The students have been out of school for the entire week for teacher training and then a national holiday. I have to admit that I was dreading this vacation. There is already a lot of “hang out” time in Haiti, and no school for an entire week sounded like it might set me over the edge. But yet again, I was pleasantly surprised to find that I have not felt bored out of my mind – quite the opposite really.
I have made friends with residents I had barely interacted with before. Fernel and Guerrier, both blind, have decided that they are my new best friends. They practice speaking English to me and I respond in Creole. Dr. Susan Nelson left me with a deck of braille playing cards after her visit in October, and we play cards for hours nearly every night. Jean Leonard is a new resident who moved in while I was in Seattle. He is deaf and has been practicing sign with me every day.
The days have been filled with music, manicures, lots of Uno and cards. I have played cards with a blind boy and two deaf boys – at the same time! In the evenings, after the power comes back on, I have gotten the opportunity to talk to Lindseska about politics. Lindseska is 10 years old and very opinionated. She asked to see a picture of the president of the United States. She had never heard of Donald Trump – something that caught me off guard since he is so omnipresent in American news.
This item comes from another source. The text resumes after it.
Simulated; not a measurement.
{"material": "amorphous Ga₀.₇Nb₀.₃O₁.₈ on Si", "family": "amorphous insulators on silicon, germanium and other cubic channels", "design": {"channel": "Si", "host": "Ga", "guest": "Nb", "share": 0.3, "nitrogen": 0}, "what": "one cell of amorphous Ga₀.₇Nb₀.₃O₁.₈", "formula": "Ga28Nb12O72", "method": "Quenched from the melt with the learned potential PET-MAD, which also gave the vibrations, and relaxed with its cell in r²SCAN (our DFT code). The gap with vibrations is from one snapshot, so its difference from the gap at rest is noisy. A gap is at Γ. It passes over one filled level for every 20 anions, and up to as many empty ones that are spread over fewer than ten atoms. The optical permittivity is from r²SCAN in VASP.", "check_against_measurements": {"summary": "This method failed its check, against internal photoemission from one group on 12 channels and photoemission from seven groups on silicon. Between channels, a change in the insulator's conduction edge over the channel's valence edge was 0.68 eV off (root mean square), where 0.5 was allowed and predicting no change gives 0.70. A change of insulator was 0.69 eV off for electrons, against 0.64, and 0.87 for holes, against 0.92. Without silica, both were about twice as far off as predicting no change. Against internal photoemission, the conduction edges of insulators other than silica lay 0.5 eV too low on silicon, on average, and 0.5 eV too high on germanium. Barriers for holes were 0.7 eV too high on average, and Al₂O₃'s and HfO₂'s on silicon 0.9 to 2.3 eV too high. Nine of the alloy channels weren't compared, SiGe among them. The channel's gap, which the barrier for electrons subtracts, is unchecked, as are the density, the permittivity and the bonds.", "properties": {}}, "caveats": ["By our own rule, a cell is partly crystallised if its cations' strongest Bragg peak is over half a perfect crystal's. Glassy ones have 0.15 to 0.4 of it, and some lie between.", "The hybrid's gaps of these glasses can miss those of real films by about 2 eV either way. Silica's is 9.9 eV against a measured 8.9 (Afanas'ev and Stesmans, 2000)."], "quench_ps": 14.7, "partly_crystallised": false, "density_g_cm3": 4.561, "optical_permittivity_zz": 3.596, "gap_ev": {"r2scan": 3.609, "hse06": 4.738, "dielectric_dependent_pbe0": 5.772, "dielectric_dependent_pbe0_with_vibrations": 5.523}, "cations": {"Ga": {"anions_around": 4.393, "median_bond_angstrom": 1.874}, "Nb": {"anions_around": 5.583, "median_bond_angstrom": 1.99}}, "largest_force_left_ev_angstrom": 0.057, "structure_from_learned_potential": {"lattice_angstrom": [[11.541, 0.0, 0.0], [0.0, 11.541, 0.0], [0.0, 0.0, 11.541]], "sites_fractional": [["O", 0.3442, 0.2557, 0.6008], ["Ga", 0.2085, 0.8067, 0.2155], ["Ga", 0.4258, 0.5792, 0.8834], ["Ga", 0.2282, 0.9879, 0.7822], ["Ga", 0.6317, 0.601, 0.716], ["O", 0.6524, 0.2042, 0.1953], ["O", 0.8999, 0.0079, 0.29], ["O", 0.6835, 0.7091, 0.6094], ["Ga", 0.6298, 0.5192, 0.4619], ["O", 0.5042, 0.5881, 0.3692], ["O", 0.0012, 0.2654, 0.9728], ["Nb", 0.2953, 0.5742, 0.6202], ["Ga", 0.4413, 0.7316, 0.3445], ["O", 0.0852, 0.2309, 0.227], ["O", 0.5895, 0.0411, 0.7516], ["O", 0.0285, 0.4688, 0.2905], ["O", 0.8646, 0.1343, 0.0946], ["O", 0.6941, 0.9356, 0.1152], ["O", 0.5981, 0.4765, 0.6115], ["Ga", 0.4684, 0.9673, 0.8553], ["Nb", 0.9775, 0.3352, 0.3302], ["Nb", 0.0057, 0.4366, 0.9721], ["Ga", 0.27, 0.0389, 0.0495], ["Ga", 0.4211, 0.7961, 0.0624], ["O", 0.325, 0.0428, 0.9013], ["O", 0.4425, 0.975, 0.5244], ["Nb", 0.7332, 0.5498, 0.9826], ["O", 0.961, 0.8327, 0.0436], ["O", 0.9816, 0.2836, 0.6987], ["Ga", 0.7892, 0.1274, 0.2434], ["O", 0.2959, 0.7799, 0.3422], ["Ga", 0.9085, 0.8491, 0.2905], ["O", 0.9253, 0.6936, 0.2428], ["O", 0.3823, 0.7004, 0.5575], ["O", 0.3861, 0.4483, 0.499], ["O", 0.9595, 0.5446, 0.632], ["Nb", 0.6068, 0.9172, 0.2482], ["O", 0.9518, 0.746, 0.8036], ["Nb", 0.9711, 0.8811, 0.8901], ["O", 0.8687, 0.8499, 0.457], ["Ga", 0.2435, 0.1949, 0.2559], ["O", 0.5217, 0.8446, 0.9491], ["Ga", 0.6779, 0.3612, 0.2382], ["Ga", 0.518, 0.1462, 0.1097], ["O", 0.8522, 0.0768, 0.6433], ["O", 0.8294, 0.1739, 0.408], ["O", 0.1254, 0.8912, 0.8578], ["O", 0.5698, 0.517, 0.9752], ["Ga", 0.0247, 0.1552, 0.0969], ["Ga", 0.5648, 0.0402, 0.5878], ["O", 0.7439, 0.6168, 0.4167], ["O", 0.0575, 0.498, 0.8376], ["O", 0.7408, 0.7919, 0.288], ["O", 0.7262, 0.7042, 0.0278], ["O", 0.1536, 0.6847, 0.1275], ["Ga", 0.7739, 0.6347, 0.257], ["O", 0.7157, 0.513, 0.1745], ["O", 0.2305, 0.0732, 0.3588], ["O", 0.744, 0.5633, 0.8245], ["O", 0.1158, 0.0384, 0.0646], ["O", 0.309, 0.3121, 0.3443], ["O", 0.3504, 0.6711, 0.9974], ["O", 0.8399, 0.3185, 0.2404], ["O", 0.0111, 0.0317, 0.4954], ["O", 0.5175, 0.2958, 0.7691], ["O", 0.6937, 0.0123, 0.3502], ["O", 0.5632, 0.8191, 0.4084], ["Ga", 0.0004, 0.1231, 0.7086], ["Ga", 0.5815, 0.1888, 0.8683], ["Ga", 0.2471, 0.3279, 0.4976], ["O", 0.7435, 0.1807, 0.8574], ["O", 0.8931, 0.386, 0.4741], ["O", 0.506, 0.7758, 0.1968], ["O", 0.9404, 0.0438, 0.8402], ["O", 0.4935, 0.0217, 0.2096], ["O", 0.5981, 0.3878, 0.3796], ["Ga", 0.8342, 0.2348, 0.9739], ["Nb", 0.7111, 0.7899, 0.4767], ["Ga", 0.9972, 0.6879, 0.1024], ["Nb", 0.0042, 0.3968, 0.5875], ["O", 0.1267, 0.4605, 0.0682], ["O", 0.3655, 0.5035, 0.7409], ["O", 0.5444, 0.0657, 0.9661], ["O", 0.3362, 0.166, 0.1284], ["O", 0.6996, 0.9501, 0.5556], ["O", 0.5159, 0.6671, 0.792], ["O", 0.0837, 0.8657, 0.3045], ["O", 0.3437, 0.4597, 0.9766], ["O", 0.1737, 0.458, 0.5727], ["O", 0.3625, 0.9023, 0.7441], ["Ga", 0.4746, 0.4018, 0.036], ["Ga", 0.0336, 0.6288, 0.7416], ["Ga", 0.6807, 0.8507, 0.9811], ["Nb", 0.4905, 0.3215, 0.6153], ["O", 0.5019, 0.3849, 0.1918], ["O", 0.181, 0.6608, 0.6904], ["O", 0.9201, 0.5754, 0.0223], ["O", 0.2099, 0.8869, 0.549], ["O", 0.2989, 0.8902, 0.1095], ["O", 0.1501, 0.0881, 0.6939], ["Ga", 0.2569, 0.5599, 0.0807], ["Ga", 0.3644, 0.8579, 0.5895], ["O", 0.8208, 0.3936, 0.982], ["O", 0.5752, 0.2001, 0.5582], ["Ga", 0.7697, 0.0374, 0.7815], ["Nb", 0.8377, 0.0319, 0.4735], ["Nb", 0.1402, 0.9638, 0.4306], ["Nb", 0.4203, 0.4464, 0.3215], ["O", 0.0917, 0.2907, 0.4652], ["O", 0.7768, 0.9017, 0.8666], ["O", 0.5468, 0.2709, 0.0039], ["O", 0.3256, 0.5319, 0.2277]]}, "structure_after_r2scan": {"lattice_angstrom": [[11.336, -0.062, 0.08], [-0.062, 11.779, 0.114], [0.08, 0.114, 11.505]], "sites_fractional": [["O", 0.3796, 0.2885, 0.5681], ["Ga", 0.2042, 0.8092, 0.2054], ["Ga", 0.4281, 0.5857, 0.8805], ["Ga", 0.2329, 0.9905, 0.7803], ["Ga", 0.6443, 0.5957, 0.7161], ["O", 0.6441, 0.2051, 0.2057], ["O", 0.8959, 0.0011, 0.2806], ["O", 0.6928, 0.7011, 0.6056], ["Ga", 0.6244, 0.5254, 0.4584], ["O", 0.4987, 0.5908, 0.3695], ["O", 0.006, 0.2678, 0.9784], ["Nb", 0.2741, 0.5825, 0.6123], ["Ga", 0.4258, 0.7338, 0.3724], ["O", 0.0831, 0.2299, 0.236], ["O", 0.6005, 0.0342, 0.7522], ["O", 0.0347, 0.463, 0.3115], ["O", 0.8595, 0.1452, 0.1028], ["O", 0.6915, 0.9296, 0.1167], ["O", 0.6023, 0.4754, 0.6104], ["Ga", 0.4748, 0.97, 0.8593], ["Nb", 0.9719, 0.3321, 0.3421], ["Nb", 0.0075, 0.436, 0.9733], ["Ga", 0.2706, 0.0431, 0.0482], ["Ga", 0.4216, 0.7963, 0.0643], ["O", 0.3281, 0.0476, 0.8988], ["O", 0.4506, 0.9749, 0.5296], ["Nb", 0.7363, 0.5479, 0.9858], ["O", 0.9611, 0.83, 0.0421], ["O", 0.9727, 0.2768, 0.7192], ["Ga", 0.7789, 0.1179, 0.2474], ["O", 0.2859, 0.8047, 0.343], ["Ga", 0.9091, 0.8467, 0.2783], ["O", 0.9225, 0.6913, 0.2385], ["O", 0.3763, 0.709, 0.5441], ["O", 0.3236, 0.4896, 0.4702], ["O", 0.9343, 0.5292, 0.6417], ["Nb", 0.5986, 0.9118, 0.2504], ["O", 0.9473, 0.745, 0.803], ["Nb", 0.97, 0.877, 0.8867], ["O", 0.8741, 0.8439, 0.4462], ["Ga", 0.2441, 0.1957, 0.2603], ["O", 0.5257, 0.8462, 0.9506], ["Ga", 0.6683, 0.36, 0.2468], ["Ga", 0.5148, 0.1476, 0.1132], ["O", 0.8639, 0.0712, 0.6381], ["O", 0.8406, 0.1623, 0.4002], ["O", 0.1269, 0.8923, 0.8524], ["O", 0.5726, 0.5131, 0.9697], ["Ga", 0.0232, 0.1573, 0.1064], ["Ga", 0.5816, 0.0284, 0.5881], ["O", 0.7441, 0.6152, 0.41], ["O", 0.058, 0.5045, 0.8389], ["O", 0.7369, 0.7898, 0.2847], ["O", 0.7263, 0.6996, 0.0331], ["O", 0.1543, 0.6859, 0.1213], ["Ga", 0.7673, 0.6363, 0.2487], ["O", 0.7081, 0.5124, 0.1749], ["O", 0.2416, 0.0676, 0.3548], ["O", 0.7552, 0.5625, 0.8266], ["O", 0.1143, 0.044, 0.0683], ["O", 0.3052, 0.3173, 0.3407], ["O", 0.3542, 0.6747, 0.9937], ["O", 0.8311, 0.3343, 0.2561], ["O", 0.0236, 0.0113, 0.4794], ["O", 0.5369, 0.285, 0.7538], ["O", 0.6892, 0.0064, 0.3511], ["O", 0.5616, 0.8162, 0.414], ["Ga", 0.0063, 0.1228, 0.7122], ["Ga", 0.5862, 0.1918, 0.8718], ["Ga", 0.2422, 0.3436, 0.4992], ["O", 0.7499, 0.1792, 0.8586], ["O", 0.8845, 0.3677, 0.4887], ["O", 0.4918, 0.7767, 0.2077], ["O", 0.9434, 0.0401, 0.8415], ["O", 0.4907, 0.0183, 0.2078], ["O", 0.583, 0.3861, 0.3972], ["Ga", 0.838, 0.2377, 0.9737], ["Nb", 0.7155, 0.7845, 0.4721], ["Ga", 0.9957, 0.6859, 0.0981], ["Nb", 0.9945, 0.3875, 0.6042], ["O", 0.1266, 0.4623, 0.0717], ["O", 0.3429, 0.5408, 0.7443], ["O", 0.5459, 0.07, 0.9688], ["O", 0.3372, 0.1675, 0.1288], ["O", 0.713, 0.9372, 0.5558], ["O", 0.5292, 0.6661, 0.7899], ["O", 0.0801, 0.8649, 0.2926], ["O", 0.3455, 0.4644, 0.9738], ["O", 0.1623, 0.4431, 0.6098], ["O", 0.3683, 0.9008, 0.7515], ["Ga", 0.4748, 0.4026, 0.0367], ["Ga", 0.0126, 0.6235, 0.7363], ["Ga", 0.6858, 0.8447, 0.9852], ["Nb", 0.5354, 0.3093, 0.5963], ["O", 0.5002, 0.3923, 0.1944], ["O", 0.1478, 0.6677, 0.6563], ["O", 0.9207, 0.5727, 0.0231], ["O", 0.217, 0.8924, 0.5581], ["O", 0.297, 0.892, 0.0991], ["O", 0.1595, 0.0957, 0.6943], ["Ga", 0.2555, 0.5642, 0.0718], ["Ga", 0.3708, 0.8591, 0.5983], ["O", 0.8218, 0.3931, 0.9847], ["O", 0.6105, 0.1811, 0.5512], ["Ga", 0.7759, 0.0379, 0.783], ["Nb", 0.8517, 0.021, 0.4681], ["Nb", 0.1607, 0.9469, 0.4206], ["Nb", 0.4054, 0.4576, 0.3174], ["O", 0.0901, 0.2897, 0.4794], ["O", 0.7801, 0.9005, 0.8682], ["O", 0.5454, 0.2729, 0.0038], ["O", 0.322, 0.5432, 0.2184]]}, "run_times": ["r²SCAN and HSE06 on the channel's crystal in our DFT code (8 atoms): 26 s on 16 vCPUs (Intel Xeon).", "melt, quench and vibrations of the glass with PET-MAD, 6 runs (112 atoms): 2,828 to 3,188 s each on 4 vCPUs (AMD EPYC).", "r²SCAN relaxation of the glass in our DFT code, 6 runs (112 atoms): 239 to 652 s each on 16 vCPUs (AMD EPYC).", "levels of the glass in our DFT code, once with HSE06 and twice with dielectric-dependent PBE0, 6 runs (112 atoms): 345 to 724 s each on 16 vCPUs (AMD EPYC, Intel Xeon).", "melt and quench of the insulator on the channel with PET-MAD, 10 runs (227 atoms): 725 to 1,385 s each on 16 vCPUs (AMD EPYC, Intel Xeon).", "r²SCAN relaxation of the stack in our DFT code, 10 runs (227 atoms): 119 to 285 s each on 16 vCPUs (AMD EPYC, Intel Xeon)."]}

She asked me genuine and intelligent questions about his policies and whether or not he had his own police. When I said no, he does not have his own police, she was amazed and explained that the Haitian president has his own police that cause a lot of problems. She continued to tell me about his policies and the president before him. We even covered the fact that American presidents are limited to two four-year terms, which she agreed was a good thing. We had a similar conversation the next night about the problems with the new president’s increase in taxation and even compared the pricing of items. When a friend gave me a Gatorade, she asked if people drank Gatorade in the U.S. all the time. I said yes, and she explained to me that Gatorade is 250 Haitian dollars, an enormous fee when compared to water, which is 2 Haitian dollars. She noted that the president increased the price of water from 1 to 2 Haitian dollars when he came into power, which is one of the reasons This is just one of the explains of why Haitians have been protesting his taxation for months now.
All in all, I feel that I have hit my stride in recent weeks in terms of communication. It has allowed me to make new friends and have deeper conversations, which then further improves my communication skills. Even without school, I have felt productive and important to life at St. Vincent’s.